Flashing is more pronounced in winter, posing a serious quality risk to prefabricated refractory components. This can lead to uneven microstructure, low strength, decreased thermal shock and corrosion resistance, and a shortened service life. Extensive investigation and analysis have revealed a correlation between flashing and the content of the metal oxides K₂O and Na₂O in the raw aluminum micropowder. When this content is above 0.2%, flashing is virtually nonexistent when forming prefabricated components using this aluminum micropowder mix. However, when this content is below 0.1%, flashing is inevitable and can be quite severe.

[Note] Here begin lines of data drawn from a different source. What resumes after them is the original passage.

Approximate values from a learned model for materials that may not exist

ML-r2SCAN run on ZrSc₂Ni₆N₉ in No. 139 finished: bulk modulus K = 210 GPa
Estimates, from a fitted model

Columns: ML-estimated band gap [eV]; ML-estimated bulk modulus K [GPa]
Ca6SeO0.15S4.85 (C2/m) | 4.16, 60
GePr5Se12Zn4 | 1.95, 58
K<sub>2</sub>HgSi<sub>2</sub>S<sub>6</sub> | 2.93, 23
Y<sub>2</sub>Si<sub>1.9</sub>Ti<sub>0.1</sub>O<sub>7</sub> | 5.27, 150
CsYS<sub>2</sub> (R-3m, No. 166) | 3.89, 46
CdS<sub>0.91</sub>Se<sub>0.09</sub> | 2.29, 60
Ag<sub>2</sub>Hg<sub>0.9</sub>Mg<sub>0.1</sub>S<sub>2</sub> | 1.51, 53
Sn<sub>0.4</sub>Ge<sub>0.6</sub>O | 1.60, 40
Cu<sub>2</sub>Zn<sub>0.8</sub>Cd<sub>0.2</sub>SnS<sub>4</sub> | 1.47, 70
Ba<sub>0.06</sub>Al<sub>2</sub>Pb<sub>0.94</sub>Ge<sub>2</sub>O<sub>8</sub> | 4.78, 72
Y<sub>4</sub>AlSbSe<sub>9</sub> (Aea2, No. 41) | 1.60, 55
KGaS<sub>1.82</sub>Se<sub>0.18</sub> | 3.21, 30
Ni0.96Nb0.04O | 3.70, 190
BiAg<sub>0.94</sub>K<sub>0.06</sub>OS | 1.50, 71
Si<sub>0.8</sub>Cd<sub>2</sub>As<sub>4</sub>GeSn<sub>0.2</sub> | 0.96, 70
Al<sub>0.6</sub>In<sub>0.4</sub>Sb | 1.27, 54
Li<sub>2</sub>Ca<sub>2</sub>Al<sub>4</sub>Fe<sub>4</sub>O<sub>13</sub> | 3.03, 110
CsV(CuSe2)2 (Ama2) | 1.21, 24
LaMnVO<sub>5</sub> | 2.01, 100
Ba<sub>3</sub>GeBi<sub>2</sub>O<sub>8</sub> (Pnma, No. 62) | 3.07, 61
La<sub>0.6</sub>Nd<sub>2.4</sub>CCl<sub>5</sub> | 1.52, 50
Na<sub>4</sub>BiAs<sub>3</sub>Se<sub>7</sub> | 1.12, 27
SnTe<sub>0.92</sub>O<sub>0.08</sub> | 0.27, 38
ZnIn2GeAs4 | 0.68, 64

Output of a DFT surrogate

ML-DFT-r2SCAN run on Ca2Zr8ScSn2Rh (P6_3mc), (10-10) surface finished: WF = 3.28 eV
ML-DFT-r2SCAN run on Y8AlIn3Au4 (P-4m2) finished: ΔE_f = -0.73 eV/atom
crystal, space group, functional, largest spin moment within a sphere [μB]
CoAgGa2, No. 123, ML-r2SCAN, 0.99
Zr5Zn4Ir, No. 123, ML-r2SCAN, 0.33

formula & symmetry & case & theory & remark & result \\
\hline
La0.5Y0.5Al0.75Sc0.25O3/BaHfxSn1−xO3 (x = 0.25) heterostructure, strained to Ba0.5Ca0.5TiO3 (001) & - & - & an ML model of a dielectric-dependent hybrid with spin–orbit coupling & this method failed a lab check & hole barrier from the first layer into the second 0.54 eV \\
ZnBe3Te4 & P-4m2 & interstitial Cu & an ML model of the study of a defect (r2SCAN, against HSE06's band edges) & further charges may be stable & defect's formation energy in mid-gap, under the growth that favours it 1.92 eV \\
NaGaSnP2 & R3m & (01-15) surface & ML-r2SCAN+rVV10 & - & surface energy 0.77 J/m² \\
benitoite-type BaSnSi3O9 & - & boron dopant on a silicon site, at the chemical potential limit most favorable to the defect & ML-r2SCAN with HSE06 band edges & further charges may be stable & formation energy with Fermi level in mid gap 1.06 eV \\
# Machine-learning estimates for possibly hypothetical materials (not calculations)

[ML-DFT-r2SCAN] Sr5Ir4Al in P4/mmm: minimum plasma frequency = 2.98 eV
[ML-DFT-r2SCAN] Pd2AgZn4 in I4/mmm: minimum plasma frequency = 5.71 eV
Estimates, from a fitted model

# ML-estimated high-frequency dielectric constant; ML-estimated highest zone-centre phonon frequency [wavenumbers]; ML-estimated Hill shear modulus [gigapascals]
ScInO<sub>3</sub> (R-3c): 4.1 650 77
Rb<sub>3</sub>Sc<sub>3</sub>SnAs<sub>2</sub>S<sub>12</sub>: 5.0 435 15
Mg<sub>0.91</sub>Zn<sub>0.09</sub>O: 3.1 584 120
Ge<sub>2</sub>Sb<sub>2</sub>Te<sub>4</sub>S: 32 231 20
BiZnS<sub>3</sub>: 9 353 21
Sr2P2Te2O11: 3.2 1045 31
Mn<sub>0.25</sub>Ti<sub>0.75</sub>O<sub>2</sub>: 6.5 793 100
Ag<sub>0.8544</sub>Rb<sub>0.0356</sub>Si<sub>2.6</sub>P<sub>2.5</sub>: 11 555 33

A fitted model's guesses for possibly hypothetical materials

We ran ML-HSE06 with spin–orbit coupling on In0.4375Ga0.5625Sb0.5625P0.4375/AlAs0.3125P0.6875 on Ge(110) (remark: this method failed a lab check) and found that its E_v(In₀.₄₃₇₅Ga₀.₅₆₂₅Sb₀.₅₆₂₅P₀.₄₃₇₅) - E_v(AlAs₀.₃₁₂₅P₀.₆₈₇₅) is 1.48 eV.

When Si0.03125Ge0.96875/InAs0.75Sb0.25 on GaSb(110) is calculated with ML-HSE06 with spin–orbit coupling (remark: this method failed a lab check), the E_v(Si₀.₀₃₁₂₅Ge₀.₉₆₈₇₅) - E_v(InAs₀.₇₅Sb₀.₂₅) is 0.39 eV.

When the junction between InₓGa₁₋ₓP (x = 0.5) and Si₁₋ₓGeₓ (x = 0.3125), strained to Ge (110) is calculated with ML-HSE06 with spin–orbit coupling (remark: this method failed a lab check), the E_v(In₀.₅Ga₀.₅P) - E_v(Si₀.₆₈₇₅Ge₀.₃₁₂₅) is -0.53 eV.

We ran ML-HSE06 with spin–orbit coupling on the junction between AlAs₁₋ₓPₓ (x = 0.125) and Zn₀.₄₃₇₅Cd₀.₅Mg₀.₀₆₂₅Se, strained to Zn₀.₆₂₅Cd₀.₃₇₅Se (001) (remark: this method failed a lab check) and found that its E_v(AlAs₀.₈₇₅P₀.₁₂₅) - E_v(Zn₀.₄₃₇₅Cd₀.₅Mg₀.₀₆₂₅Se) is 0.50 eV.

Flashing can be alleviated or resolved through the following methods:
① Reduce the normal water addition by 0.1-0.3 percentage points.
② Adjust the ratio of retarder to accelerator, increasing the accelerator while reducing the retarder.
③ Appropriately increase the curing temperature after forming.
④ When mixing, add a small amount of fused magnesia fine powder, and the amount added should not exceed 0.5%.
High-Temperature Treatment of Embedded Hook Prefabricated Parts
High-temperature treatment of embedded hook prefabricated parts is a common problem in the production of refractory prefabricated parts. The high-temperature treatment temperature here refers to temperatures above 1100°C. Therefore, direct firing is not an option, as is typical. Certain protective measures must be taken to prevent oxidation during firing of the metal hooks.
To this end, tests were conducted using rebar segments of the same thickness as the hooks. Three approaches were tested: charcoal embedment, coating the rebar segments with an anti-oxidation coating, and wrapping the rebar segments with refractory wool, followed by a castable as an external anti-oxidation layer.
Firing in a high-temperature furnace revealed that the rebar embedded in charcoal embedment remained intact. The rebar coated with anti-oxidation coating exhibited the most severe oxidation. The rebar segments with castable as an external anti-oxidation layer experienced partial oxidation due to microcracks in the castable during firing, resulting in an oxide layer thickness of 1-2 mm.
This demonstrates that charcoal embedment is the optimal approach. During the carbon burial treatment, it should be noted that partial or full carbon burial treatment should be performed according to the structural characteristics of the prefabricated parts.